WHAT IS EXPECTED> Scan the entries line by line and return those with "fixed".

DATA>
According to TM, WMoCu2Al8 (P312) has a density of electronic states g(E) within roughly 0.4 eV on either side of the Fermi level of 0.577 states/eV per atom. At the PET-OMAD-S (machine-learned potential) level, the (110) surface of ScIrBi (F-43m) (6.8 Å slab) shows a surface energy γ of 1.12 J/m2. At the HSE06 level, Sr incorporated on the Ca sublattice in Ca<sub>2</sub>Rh<sub>3</sub>Pt (R-3m) (site fraction 1/8) shows an energy of substitution of 0.48 eV. At the SevenNet-0 (machine-learned potential) level, a neutral Al-on-Ti antisite in TiRu3Al2 (P4/mmm) (24-atom cell, from the pure elements) shows a formation energy of 0.21 eV. At the BEEF-vdW level, Y<sub>5</sub>PtSe<sub>4</sub> (Fmmm) shows a density of electronic states g(E) within roughly 0.4 eV on either side of the Fermi level of 0.567 states/eV per atom. According to rVV10, Sn incorporated on the Bi sublattice (site 2 of 3) in Bi<sub>2</sub>Te (P-3m1) (site fraction 1/24) (remark: doubtful) has an energy of substitution of -0.34 eV. At the r2SCAN level, Zn incorporated on the Ga sublattice in ordered Ga<sub>0.5</sub>Al<sub>0.5</sub>As (P-3m1) (site fraction 1/9) (remark: doubtful) shows a density of electronic states g(E) within roughly 0.4 eV on either side of the Fermi level of 0.339 states/eV per atom. According to r2SCAN, Zr<sub>3</sub>HfTi<sub>2</sub>GeSi<sub>2</sub> (Amm2) has a density of electronic states g(E) within roughly 0.4 eV on either side of the Fermi level of 0.624 states/eV per atom and a mixing energy relative to Zr<sub>3</sub>Ti<sub>3</sub>GeSi<sub>2</sub> and Zr<sub>3</sub>Hf<sub>3</sub>GeSi<sub>2</sub> in the P-62m structure of 6.136 meV atom⁻¹.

Q: What does RPBE//r2SCAN+rVV10 give for the reaction Cl* + H* → HCl(g) (recombinative desorption) at neighbouring atoms of two dimers in one row (Ge-Cl and Ge-H) on otherwise clean Si(001)-2×1, with its top two layers of Ge (2.36 nm² simulation cell) (remark: r2SCAN+rVV10 missed its lab check on barriers; a state with two lone dangling bonds may have a lower, spin-polarized form)?
A: The Ea is 1.07 eV and the energetic span of the reaction path, desorption included (largest rise from any state to a later one) is 1.07 eV.

Q: What does rev-vdW-DF2//r2SCAN+rVV10 give for the etch step (*N)2(*NH)Si(OH) + HCl(g) → (*N)(*NH)SiCl(OH) + *NH (HCl breaking the Si-N back bond (to *N)) on β-Si3N4(0001) with 6.0 OH and 6.0 NH per nm² (1.50 nm² cell) (remark: r2SCAN+rVV10 missed its lab check on barriers; the surface is metastable, as it has a lower form)?
A: The forward barrier from the adsorbed state is 2.91 eV, the transition-state energy relative to the separated reactants is 2.58 eV and the reverse barrier from an intermediate is 2.38 eV.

Formula; Symmetry; Case; Method; Remark; Result
NiTiSc; Pnma; (001) surface plane, 14.7-Å-thick slab; DFT-PBEsol; -; density of states within about 0.2 eV of the Fermi level 1.042 states/eV per atom
CuBa; R-3m; -; DFT-HSE06; doubtful: the average over energy may be far from the value at the Fermi level itself, and can even change the other way; density of states within about 0.4 eV of the Fermi level 0.638 states/eV per atom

Computed values

Q: What does TASK give for dihafnium sulfide (Hf2S) (P63/mmc)?
A: The density of states within about 0.2 eV of the Fermi level is 0.333 states/eV per atom.

Task: estimate the PBEsol result for a neutral Va_Co center (site 1 of 4) in Co8HfMg3 (P3m1) (supercell size: 36 atoms).
Answer: density of states within about 0.4 eV of the Fermi level 1.144 states/eV per atom, spin polarisation near the Fermi level -44.74 %, net spin moment of the cell 25.16 μB and largest spin moment on one atom 1.316 μB

Q: What does PET-OMat-S (machine-learned potential) give for SnPb2S3 (Imm2)?
A: The volume is 26.6 Å³ per atom.

Task: estimate the r2SCAN+rVV10 result for Al4Ni2Co(0001) surface (R-3m) (12.9 Å thick).
Answer: surface energy 1.94 J/m²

potassium palladium sulfide (KPd2S3) in R-3m, no. 166 | r²SCAN, of the electrons alone | RI 2.933
zirconium oxide (ZrO2) in Pnma, no. 62 | r²SCAN, of the electrons alone, at long wavelengths | RI 2.180 | birefringence Δn 0.108; vs experiment: ZrO2 (baddeleyite, P21/c): size of the birefringence = 0.07 (greatest minus least index); ZrO2 (phase not stated): refractive index = 2.05 (at 525 nm, approximate, for 500-550 nm)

We ran MS2 on GaInAl2O6 [#146] (remark: doubtful: it includes the strain energy of another functional's geometry) and found that its mixing energy relative to AlInO3 and AlGaO3 in the R3c structure is 12.22 meV per atom.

{"compound": "PdAuNiSn", "space_group": "P3m1", "method": "r2SCAN meta-GGA", "resistivity times mean free path, ρλ (in the basal plane) [10⁻¹⁶ Ω m²]": 11.73, "resistivity times mean free path, ρλ (along c) [10⁻¹⁶ Ω m²]": 14.41}
{"compound": "SrMg2InAl", "space_group": "I4mm", "method": "GGA-PBEsol", "resistivity times mean free path, ρλ (in the basal plane) [10⁻¹⁶ Ω m²]": 14.34, "resistivity times mean free path, ρλ (along c) [10⁻¹⁶ Ω m²]": 15.01, "Poisson's ratio (Hill average)": 0.369}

Calculated properties

In experiments on TaN (P6/mmm), the volume is 11.28 Å³/atom (diffraction). In experiments on TaN (hexagonal), the formation enthalpy is -251 kJ/mol (298 K). LDA gives delta-TaN (Fm-3m) (compare: structure) a LDA equilibrium volume of 10.28 A^3/atom and an E_f (LDA) of -1.260 eV/atom.

r²SCAN gives rhombohedral Ba1 Bi2 Na4 (R-3m, rhombohedral) a mean atomic volume of 33.2 A^3/atom.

| crystal | space group | case | theory | DOS near E_F (about ±0.2 eV) [states/eV per atom] | strain energy per atom [meV atom⁻¹] | shear stress τ [GPa] |
|---|---|---|---|---|---|---|
| Ag3Cu3Sn2 | Pm | applied [010]–[100] shear of +1.5% | DFT-PBEsol | 0.288 | 0.435 | 0.580 |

Computed values

K₂TlScBr₆ in Fm3̄m, cubic (pressurized to 2 GPa) was studied in DFT (PBE), where its directional harmonic mean hole mass ⟨1/mh*⟩⁻¹ equals 0.494 m_0.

Crystal  Symmetry  System  Method  Remark  Result  experiment
V5B3C  Cmcm  -  r2SCAN meta-GGA  -  formation energy -0.71 eV/atom  -
MoSi2-type Ti2Pd  I4/mmm  -  r2SCAN meta-GGA  -  volume 15.9 Å³/atom  volume = 16.00 Å³/atom (diffraction)
NiTaTe2  Pmna  -  r²SCAN+rVV10  -  density 9.07 g/cm³; energy above competing phases -4 meV/atom; cohesive energy 4.98 eV/atom; states at Fermi level 0.41 per eV per atom  -
Ca3Ga2Ge2  Immm  compare: mixture  BEEF-vdW against the same mixture  -  energy in BEEF-vdW above the mixture of its competing phases 1 meV per atom  -
rhombohedral iron(III) fluoride  R-3c  -  r²SCAN+U  -  bulk modulus 24 GPa; shear modulus 37 GPa; Young's modulus 73 GPa  bulk modulus = 14 GPa (time-of-flight neutron powder diffraction to 8.28 GPa)
Sr2InTaO6  R-3  -  r²SCANh  -  magnetic moment 0.00 μB/atom  -
LiMgCl3  R-3  -  r²SCAN0  -  volume 19.9 Å³/atom  -
bixbyite vanadium sesquioxide  -  -  r2SCAN meta-GGA  -  formation energy -2.63 eV/atom  V2O3 (R-3c): formation enthalpy = -290 kcal/mol (298 K)
V2ReRh9  R3m  -  r2SCAN meta-GGA  -  bulk modulus 293 GPa  -
KAlICl3  P21/c  -  r2SCAN meta-GGA  -  magnetic moment 0.00 μB/atom  -
LiMg2MnTe4  I-42m  -  GGA-PBE  -  magnetic moment 0.50 μB/atom  -
Fe3AuN  Pm-3m  -  r2SCAN meta-GGA  -  volume 11.7 Å³/atom  -
Ag3Ni2F7  P-1  -  r²SCAN+U  -  volume 14.1 Å³/atom  -
Na2UF6  P321  -  r²SCAN+U  -  largest atomic moment 1.67 μB; magnetisation 0.00 T  -
RbReBr5  C2/m  -  r²SCAN+rVV10  the magnetic order is undecided  largest atomic moment 1.96 μB; magnetisation 0.16 T; size of the spin polarisation at Fermi level 100 %; lead of parallel spins over the best other order 1 meV per magnetic atom  -
MgCN2 (magnesium cyanamide)  R-3m  -  HSE06 hybrid DFT  -  calculated least direct gap 5.92 eV  -
NaGeCl3  R-3  gap: G0W0, wavelength: 589, thickness: 500  r²SCAN+rVV10 with independent particles and G0W0's gap, at long wavelengths  -  long-wave refractive index by independent particles 1.76; long-wave birefringence by independent particles 0.037  -
TlScCr2O8  P-3m1  -  r2SCAN meta-GGA  -  volume 16.7 Å³/atom  -
SrHgO2  C2/c  -  r2SCAN meta-GGA  -  density 7.05 g/cm³; energy above competing phases 19 meV/atom; cohesive energy 3.82 eV/atom  -
Al2TiSnO6  P-3  -  r²SCAN+rVV10  -  volume 11.7 Å³/atom  -
Si2O3F2  I213  -  GGA-PBE  -  volume 22.9 Å³/atom  -
Hf3Pt15Sn2  P4/mmm  -  GGA-PBE  -  volume 16.6 Å³/atom  -
Na2Be5P4  P-4m2  -  GGA-PBE  -  magnetic moment 0.00 μB/atom  -
CoO (cobalt(II) oxide)  P63/mmc  -  r²SCAN+U  -  density 6.41 g/cm³; energy above competing phases 35 meV/atom  CoO (Fm-3m): density = 6.47 g/cm³ (293 K)
K2OsI6  I4/mmm  -  r²SCAN+rVV10  -  calculated least direct gap 0.54 eV  -
RbNi3O6  C2/m  -  r²SCAN+rVV10  the magnetic order is undecided  magnetic moment 0.00 μB/atom  -
K5CuSb2  R-3m  start: r²SCAN  GW (G0W0 from r²SCAN)  -  calculated band gap 1.85 eV  -
EuRe2Os2B4  P-4  -  r2SCAN meta-GGA  -  shear modulus 106 GPa; Young's modulus 280 GPa  -
BI3 (boron triiodide)  P63/m  -  HSE06 hybrid DFT  -  calculated least direct gap 3.98 eV  -
CaMnN2  R-3m  -  r2SCAN meta-GGA  -  magnetic moment 0.00 μB/atom  -
Li2SnF6 (lithium hexafluorostannate)  C2/m  -  GGA-PBE  -  calculated least direct gap 5.51 eV  -
PbBiO2F  Pm  -  r2SCAN meta-GGA  -  formation energy -1.64 eV/atom  -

DFT results

| crystal | system | theory | remark | result |
|---|---|---|---|---|
| amorphous indium gallium zinc oxide with an atomic ratio of In:Ga:Zn = 2:2:1 | Ga atom (bonded to 5 O; 3.98 Å from the defect) at interstitial H (charge +1; as a hydroxyl; nearest metals Zn at 2.5 Å, Zn at 2.6 Å, Ga at 2.7 Å, In at 2.7 Å and In at 2.9 Å) | DFT-r2SCAN | not checked against measurements; a learned potential made the glass; without the cell's charged background, about 0.2 eV higher per unit of positive charge; with the core hole its sign may differ | initial-state gallium 1s core-electron binding energy minus its mean value in the film without defects -0.14 eV; initial-state Ga 1s core-level binding energy shift relative to the same atom in the defect-free structure 0.17 eV |
| a-InGaZnO4 model prepared by cooling at 270 K/ps | Ga atom (bonded to 4 O; 3.87 Å from the defect) at an O vacancy holding two H (charge +2; as one H on metal and a hydroxyl; the missing O was bonded to 1 In, 1 Ga and 2 Zn; nearest metals Ga at 1.8 Å, In at 2.1 Å, Zn at 2.4 Å, Zn at 2.5 Å and In at 3.5 Å) | HSE06 on r2SCAN geometries | such values missed their lab check; a learned potential made the glass | ⁷¹Ga quadrupole coupling constant (C_Q) 11.0 MHz |
| the reaction CH3CH(CH3)CH3* → CH3CH(CH2)CH3* + H* on Al/Ni-terminated NiAl(110) | - | optB88-vdW//rev-vdW-DF2 | not checked against measurements | reaction energy at infinite separation of the adsorbed species 0.82 eV |
| isolated Ag adatom at the B-type step (triangular microfacet) on Co(0001) | - | transition-state theory on r2SCAN+rVV10 with RPBE's prefactor | this method missed its lab check on barriers; the prefactor is assumed, and may be tenfold off | step-edge exchange rate per path for adatom descent at 25 °C 3.7e+06 s⁻¹; step-edge exchange rate per path for adatom descent at 100 °C 4.4e+07 s⁻¹; step-edge exchange rate per path for adatom descent at 250 °C 7.6e+08 s⁻¹; step-edge exchange rate per path for adatom descent at 400 °C 3.6e+09 s⁻¹ |
| gas-phase fragmentation of CoOF2⁺ to F⁺ and neutral CoOF | - | ωB97M-V//ωB97X-D3(BJ) | not checked against measurements; unsure, as CCSD(T) disagrees; spin-contaminated; lacks the spin-orbit correction | E_diss at 0 K 8.24 eV |
| surface reaction SiHCH2CHCH2* → SiCH2CHCH2* + H* on the Ni-terminated δ-Ni2Si(100) surface (axes b < a < c) | - | optB88-vdW//rev-vdW-DF2 | the same calculation in rev-vdW-DF2 missed its lab check | reaction barrier measured from the adsorbed reactant 0.32 eV |
| interstitial O in amorphous Ga2O3 | at a site where it rests at charge 0 as a peroxide ion, with O bonded to Ga at 1.93 Å, Ga at 2.05 Å, and O bonded to Ga at 1.85 Å, Ga at 2.02 Å | HISS | a learned potential made the glass; not checked against measurements, and a related check on crystals missed; a single hole may be bound too weakly; one site in one model | effective electron correlation energy (U) -0.85 eV |
| a-TiO2 (4.1 OH/nm²) | reaction [C6H6N]* + TiCl4 → Cl* + [C6H6N]TiCl3 at a full inhibitor layer of aniline (bound by aniline + OH* → C6H6N* + H2O; 2.7 per nm²), less one molecule per cell,, 1.46 nm² cell | r2SCAN+rVV10 | not checked against measurements; in the adsorbed product the ligand only bridges to the surface; one patch of a glass that a learned potential made | reaction energy before product desorption, relative to the separated reactants -1.05 eV |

First-principles data

According to r²SCAN, Al2SiO5 in Pnnm has a volume of 10.7 Å3/atom. In the lab, Al2SiO5 (Pnnm) shows a volume of 10.71 Å³/atom (295 K, diffraction).
At the GGA-PBEsol level, Cr3Si4 in I4/mmm shows a volume of 11.6 Å3/atom.
At the GGA-PBEsol level, NdSbZr in I4/mmm shows a volume of 25.9 Å3/atom.
At the r²SCAN level, In3Te2 in R-3m shows a volume of 30.9 Å3/atom.
At the r2SCAN+rVV10 level, Ag8Hg3ReSe16Sn4 in P1 shows a volume of 27.0 Å3/atom.
According to vdW-DF-cx, NdOPb in P4/nmm has a volume of 22.4 Å3/atom.
At the r2SCAN+rVV10 level, CsGdTe3Zn in Cmcm shows a volume of 36.1 Å3/atom. As measured, it has a volume of 35.98 Å³/atom (153 K, diffraction).
According to r2SCAN+rVV10, HfSe in P-6m2 has a volume of 19.1 Å3/atom.
At the r2SCAN+rVV10 level, CdIn2Se4 in I-42m shows a volume of 28.4 Å3/atom.
According to r²SCAN, RbZnBr3 in P21 has a volume of 38.3 Å3/atom.
At the r²SCAN level, B2MgO6Sr2 in C2/m shows a volume of 11.3 Å3/atom. When it is measured, the volume is 11.35 Å³/atom (113 K, diffraction).
According to HSE, HgMg4S5 in I-4 has a volume of 23.3 Å3/atom.
According to r2SCAN+rVV10, HoSb in Fm-3m (non-spin-polarized) has a volume of 28.8 Å3/atom. In experiments on HoSb (Fm-3m), the volume is 28.79 Å³/atom (diffraction).
At the r²SCAN level, Ba2BiScO6 in Fm-3m shows a volume of 14.7 Å3/atom.
According to r²SCAN, beta-B2HfO5 has a volume of 8.5 Å3/atom.
At the r2SCAN+rVV10 level, Ag2CdGeSe4 in I-4 shows a volume of 26.1 Å3/atom.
Q: What does HSE06 give for ScZr₃ (space group P4/mmm) (lattice fixed to that of YZr₃)?
A: The average DOS within approximately ±0.2 eV of the Fermi level is 0.952 states/eV per atom and the Fermi velocity averaged over the Fermi surface is 2.711 10⁵ m/s.

Task: estimate the TPSS result for ScTiN (space group P-6m2) (on the lattice of ScZrN) (remark: doubtful: the average over energy may be far from the value at the Fermi level itself, and can even change the other way).
Answer: average DOS within approximately ±0.2 eV of the Fermi level 0.651 states/eV per atom

Task: estimate the r2SCAN+SOC result for La₄GaPS₂ (space group P2/m).
Answer: average DOS within approximately ±0.2 eV of the Fermi level 0.343 states/eV per atom

Q: What does LDA give for Nb3MoRu2 (space group Cmmm)?
A: The average DOS within approximately ±0.2 eV of the Fermi level is 0.797 states/eV per atom.

Task: estimate the PBEsol result for Au₃Zn (space group P4/mmm).
Answer: average DOS within approximately ±0.2 eV of the Fermi level 0.278 states/eV per atom, Fermi velocity averaged over the Fermi surface 11.24 10⁵ m/s, G_VRH 22.52 GPa, modulus of elasticity (Hill average) 64.52 GPa, elastic stiffness constant C11 185.4 GPa and elastic stiffness constant C12 141.0 GPa

Q: What does SOGGA give for Au₂Zn₃ (space group P3̄m1)?
A: The average DOS within approximately ±0.2 eV of the Fermi level is 0.302 states/eV per atom.

Q: What does TM give for ZrNbW₂Ge₂ (space group P4mm)?
A: The average DOS within approximately ±0.2 eV of the Fermi level is 0.661 states/eV per atom.

Task: estimate the HSE06 result for Zr₄W (space group I4/m) (lattice fixed to that of Ti₄W).
Answer: average DOS within approximately ±0.2 eV of the Fermi level 0.831 states/eV per atom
Simulation summary

We ran PET-MAD-S 1.6 (machine-learned potential) on CaTiMoO6 in P312 (+1% uniaxial strain along [0001]) and found that its E_strained − E_unstrained is 0.354 meV atom⁻¹ and its uniaxial stress (tension positive) is 0.882 GPa.
When MgAl2TiO6 (magnesium aluminum titanium oxide) in P4/mmm is calculated with MACE-MPA-0 (machine-learned potential) (remark: without LO-TO splitting), the maximum zone-center phonon frequency (no LO-TO splitting) is 856 cm^-1.
When Sr2HfNbO6 (strontium hafnium niobium oxide) in P4/mmm is calculated with SevenNet-l3i5 (machine-learned potential), the volume is 14.0 Å³ per atom.
When PbSi5C6 in P3m1 is calculated with PET-OMat-S (machine-learned potential), the G_Hill is 134.5 GPa, the isotropic Young's modulus in the Voigt–Reuss–Hill (VRH) scheme is 320.3 GPa, the second-order elastic constant C11 is 368.9 GPa, the second-order elastic constant C12 is 77.46 GPa, the second-order elastic constant C13 is 57.46 GPa and the second-order elastic constant C33 is 433.5 GPa.
We ran DFT-LDA on CuAu-ordered In0.5Ga0.5Sb and found that its compression modulus is 50 GPa.
When Rb3Ca2Cl7 (rubidium calcium chloride) in I4/mmm (-1% equibiaxial strain in (110)) is calculated with DFT (PBEsol), the reciprocal of the direction-averaged inverse hole effective mass is 2.084 m_e, the E_strained − E_unstrained is 0.853 meV atom⁻¹ and the average in-plane stress (σxx + σyy)/2 (tensile > 0) is -0.364 GPa.
We ran DFT (PBE) on Pd3PtSiGe3 in Pm (-2% equibiaxial strain in (001)) and found that its unit cell dimension a is 5.674 angstrom, its b lattice parameter is 3.531 angstrom, its lattice constant c is 6.386 angstrom, its density is 9.868 g/cm^3, its average distance from each atom to its closest neighbor is 2.487 angstrom and its d_min(Ge–first shell) is 2.510 angstrom.
We ran r2SCAN meta-GGA on PbSi5N8 in Pm (remark: doubtful: it includes the strain energy of another functional's geometry) and found that its E_f is -0.78 eV/atom.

PROBLEM SOLUTION>
Q: What does HSE06 give for ScZr₃ (space group P4/mmm) (lattice fixed to that of YZr₃)?
Task: estimate the HSE06 result for Zr₄W (space group I4/m) (lattice fixed to that of Ti₄W).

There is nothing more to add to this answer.